WHAT THE TASK ASKS: Of all the lines in the entries, how many carry the word "expt"? The reply is that number and no more.

Collection entries
┄┄┄┄┄┄┄┄┄┄
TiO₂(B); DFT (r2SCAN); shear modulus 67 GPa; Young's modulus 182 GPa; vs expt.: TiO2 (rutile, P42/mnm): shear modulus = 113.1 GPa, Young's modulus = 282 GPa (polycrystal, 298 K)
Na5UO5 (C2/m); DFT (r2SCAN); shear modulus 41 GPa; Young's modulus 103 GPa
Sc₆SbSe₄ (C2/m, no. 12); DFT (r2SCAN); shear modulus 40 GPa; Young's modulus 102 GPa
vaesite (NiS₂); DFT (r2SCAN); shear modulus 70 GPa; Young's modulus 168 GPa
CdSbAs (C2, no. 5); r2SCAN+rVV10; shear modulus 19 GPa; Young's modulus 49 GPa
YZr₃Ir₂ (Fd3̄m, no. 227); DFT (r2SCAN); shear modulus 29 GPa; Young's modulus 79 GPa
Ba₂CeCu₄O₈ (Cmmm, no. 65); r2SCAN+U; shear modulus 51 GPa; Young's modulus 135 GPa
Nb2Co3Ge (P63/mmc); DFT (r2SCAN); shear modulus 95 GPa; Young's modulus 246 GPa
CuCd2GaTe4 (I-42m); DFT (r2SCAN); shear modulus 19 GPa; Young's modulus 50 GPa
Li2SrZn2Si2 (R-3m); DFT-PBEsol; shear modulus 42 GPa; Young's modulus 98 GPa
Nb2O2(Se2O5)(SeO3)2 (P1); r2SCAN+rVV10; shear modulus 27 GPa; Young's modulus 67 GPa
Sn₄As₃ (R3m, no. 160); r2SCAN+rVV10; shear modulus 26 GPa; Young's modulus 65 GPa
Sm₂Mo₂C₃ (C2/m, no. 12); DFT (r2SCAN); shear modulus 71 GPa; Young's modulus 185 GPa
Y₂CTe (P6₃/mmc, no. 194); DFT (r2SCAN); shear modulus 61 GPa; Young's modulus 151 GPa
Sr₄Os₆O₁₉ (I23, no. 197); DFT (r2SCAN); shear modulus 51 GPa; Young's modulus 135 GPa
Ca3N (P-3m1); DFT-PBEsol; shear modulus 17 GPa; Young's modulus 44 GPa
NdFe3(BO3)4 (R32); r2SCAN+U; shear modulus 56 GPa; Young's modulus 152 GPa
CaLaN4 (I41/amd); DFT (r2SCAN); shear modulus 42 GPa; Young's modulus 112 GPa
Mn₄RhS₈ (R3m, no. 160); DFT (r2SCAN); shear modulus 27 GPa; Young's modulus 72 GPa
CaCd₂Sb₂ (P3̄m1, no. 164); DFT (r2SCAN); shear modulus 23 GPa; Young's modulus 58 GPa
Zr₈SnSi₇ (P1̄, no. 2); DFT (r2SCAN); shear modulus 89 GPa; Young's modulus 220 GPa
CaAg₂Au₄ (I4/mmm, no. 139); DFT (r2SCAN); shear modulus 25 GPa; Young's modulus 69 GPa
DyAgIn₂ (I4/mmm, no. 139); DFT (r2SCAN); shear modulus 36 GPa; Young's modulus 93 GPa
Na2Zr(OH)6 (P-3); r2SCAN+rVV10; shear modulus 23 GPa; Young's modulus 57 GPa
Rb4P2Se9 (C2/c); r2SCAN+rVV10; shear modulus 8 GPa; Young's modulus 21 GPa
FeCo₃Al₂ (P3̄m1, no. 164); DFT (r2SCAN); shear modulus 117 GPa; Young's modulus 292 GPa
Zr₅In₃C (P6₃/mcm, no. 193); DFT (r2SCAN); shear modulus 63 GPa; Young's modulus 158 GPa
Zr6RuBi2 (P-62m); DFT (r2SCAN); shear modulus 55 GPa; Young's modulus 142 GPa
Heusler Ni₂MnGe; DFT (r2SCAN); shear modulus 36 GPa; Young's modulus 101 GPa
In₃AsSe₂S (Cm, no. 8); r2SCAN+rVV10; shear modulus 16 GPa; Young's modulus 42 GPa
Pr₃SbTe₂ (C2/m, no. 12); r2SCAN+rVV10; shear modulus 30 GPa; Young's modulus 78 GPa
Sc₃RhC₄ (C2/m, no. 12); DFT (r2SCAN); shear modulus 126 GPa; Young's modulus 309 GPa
┄┄┄┄┄┄┄┄┄┄
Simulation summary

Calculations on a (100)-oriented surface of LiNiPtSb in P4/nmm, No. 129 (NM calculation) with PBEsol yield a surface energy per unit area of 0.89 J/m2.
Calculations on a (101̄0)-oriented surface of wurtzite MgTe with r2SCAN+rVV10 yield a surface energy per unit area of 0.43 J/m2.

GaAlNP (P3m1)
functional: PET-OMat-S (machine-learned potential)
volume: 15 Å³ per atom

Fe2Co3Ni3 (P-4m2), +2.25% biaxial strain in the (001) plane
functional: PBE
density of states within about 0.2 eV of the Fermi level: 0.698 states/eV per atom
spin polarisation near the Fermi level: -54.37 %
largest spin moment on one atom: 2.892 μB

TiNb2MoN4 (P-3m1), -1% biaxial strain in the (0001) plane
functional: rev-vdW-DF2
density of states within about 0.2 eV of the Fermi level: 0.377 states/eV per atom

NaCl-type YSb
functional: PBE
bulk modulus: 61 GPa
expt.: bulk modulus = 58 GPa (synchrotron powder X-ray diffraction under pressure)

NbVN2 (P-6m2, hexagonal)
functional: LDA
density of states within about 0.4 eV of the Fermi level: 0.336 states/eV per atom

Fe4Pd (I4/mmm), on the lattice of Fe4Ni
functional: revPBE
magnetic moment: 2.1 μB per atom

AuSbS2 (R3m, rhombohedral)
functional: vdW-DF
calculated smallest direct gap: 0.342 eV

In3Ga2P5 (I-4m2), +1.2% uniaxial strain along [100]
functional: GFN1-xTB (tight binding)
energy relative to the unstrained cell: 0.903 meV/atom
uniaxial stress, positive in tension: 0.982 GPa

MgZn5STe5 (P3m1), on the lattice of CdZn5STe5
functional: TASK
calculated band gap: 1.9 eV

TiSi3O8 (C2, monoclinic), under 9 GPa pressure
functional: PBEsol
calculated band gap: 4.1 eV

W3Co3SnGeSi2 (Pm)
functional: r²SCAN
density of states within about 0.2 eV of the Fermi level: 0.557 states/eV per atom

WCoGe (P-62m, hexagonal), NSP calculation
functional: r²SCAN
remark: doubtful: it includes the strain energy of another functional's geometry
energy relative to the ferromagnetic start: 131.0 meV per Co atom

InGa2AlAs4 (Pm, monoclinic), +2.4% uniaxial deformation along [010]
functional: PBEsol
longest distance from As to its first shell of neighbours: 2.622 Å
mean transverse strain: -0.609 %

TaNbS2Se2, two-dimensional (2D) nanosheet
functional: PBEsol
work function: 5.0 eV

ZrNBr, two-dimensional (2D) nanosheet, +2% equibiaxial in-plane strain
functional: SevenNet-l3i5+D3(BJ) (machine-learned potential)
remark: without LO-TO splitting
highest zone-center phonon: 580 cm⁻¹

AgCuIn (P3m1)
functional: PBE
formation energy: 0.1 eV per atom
┄┄┄┄┄┄┄┄┄┄
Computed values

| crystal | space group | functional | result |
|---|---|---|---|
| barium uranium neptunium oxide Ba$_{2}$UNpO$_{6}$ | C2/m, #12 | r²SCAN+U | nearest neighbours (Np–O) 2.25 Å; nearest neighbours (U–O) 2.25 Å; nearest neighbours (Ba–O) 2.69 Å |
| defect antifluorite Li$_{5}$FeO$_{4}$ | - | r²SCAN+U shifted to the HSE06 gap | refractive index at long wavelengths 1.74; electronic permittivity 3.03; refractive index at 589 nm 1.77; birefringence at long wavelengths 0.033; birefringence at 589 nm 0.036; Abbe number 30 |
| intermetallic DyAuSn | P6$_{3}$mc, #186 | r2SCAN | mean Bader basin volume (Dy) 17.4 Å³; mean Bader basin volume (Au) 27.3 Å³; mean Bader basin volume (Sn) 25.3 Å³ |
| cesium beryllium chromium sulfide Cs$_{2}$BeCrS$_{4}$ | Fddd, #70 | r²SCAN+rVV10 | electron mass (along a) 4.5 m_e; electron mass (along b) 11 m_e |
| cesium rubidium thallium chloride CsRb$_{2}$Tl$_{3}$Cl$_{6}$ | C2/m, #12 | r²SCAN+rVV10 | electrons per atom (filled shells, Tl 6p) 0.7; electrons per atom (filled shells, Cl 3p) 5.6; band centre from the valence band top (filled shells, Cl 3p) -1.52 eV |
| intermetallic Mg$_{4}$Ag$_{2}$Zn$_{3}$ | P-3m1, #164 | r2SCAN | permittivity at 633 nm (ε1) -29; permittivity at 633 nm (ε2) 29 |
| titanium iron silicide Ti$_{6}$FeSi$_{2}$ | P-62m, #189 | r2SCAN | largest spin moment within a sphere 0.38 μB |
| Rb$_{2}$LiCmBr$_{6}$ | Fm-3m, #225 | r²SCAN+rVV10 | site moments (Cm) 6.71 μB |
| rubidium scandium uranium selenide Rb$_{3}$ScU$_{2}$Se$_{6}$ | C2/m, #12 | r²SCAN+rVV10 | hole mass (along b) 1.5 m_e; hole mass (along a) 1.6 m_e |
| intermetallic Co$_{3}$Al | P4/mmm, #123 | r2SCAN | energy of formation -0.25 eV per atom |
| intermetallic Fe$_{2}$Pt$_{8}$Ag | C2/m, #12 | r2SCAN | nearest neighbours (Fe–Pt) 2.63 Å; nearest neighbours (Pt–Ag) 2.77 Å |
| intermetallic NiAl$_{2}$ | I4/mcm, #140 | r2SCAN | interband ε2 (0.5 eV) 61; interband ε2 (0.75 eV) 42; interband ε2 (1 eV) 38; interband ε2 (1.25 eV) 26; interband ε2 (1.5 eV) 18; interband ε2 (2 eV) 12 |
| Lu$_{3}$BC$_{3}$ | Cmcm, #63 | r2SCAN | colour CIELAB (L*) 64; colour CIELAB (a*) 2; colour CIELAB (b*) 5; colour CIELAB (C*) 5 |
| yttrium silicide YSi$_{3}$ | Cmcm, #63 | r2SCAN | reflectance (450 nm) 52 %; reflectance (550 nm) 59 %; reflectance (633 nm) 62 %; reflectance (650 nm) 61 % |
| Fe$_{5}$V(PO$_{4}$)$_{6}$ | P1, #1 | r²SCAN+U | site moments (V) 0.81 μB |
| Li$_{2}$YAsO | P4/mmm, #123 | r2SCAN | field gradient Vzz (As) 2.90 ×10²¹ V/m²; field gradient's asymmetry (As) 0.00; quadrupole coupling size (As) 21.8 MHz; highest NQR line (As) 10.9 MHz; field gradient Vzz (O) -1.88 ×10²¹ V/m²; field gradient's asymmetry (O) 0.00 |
┄┄┄┄┄┄┄┄┄┄
EXERCISE ANSWER: 2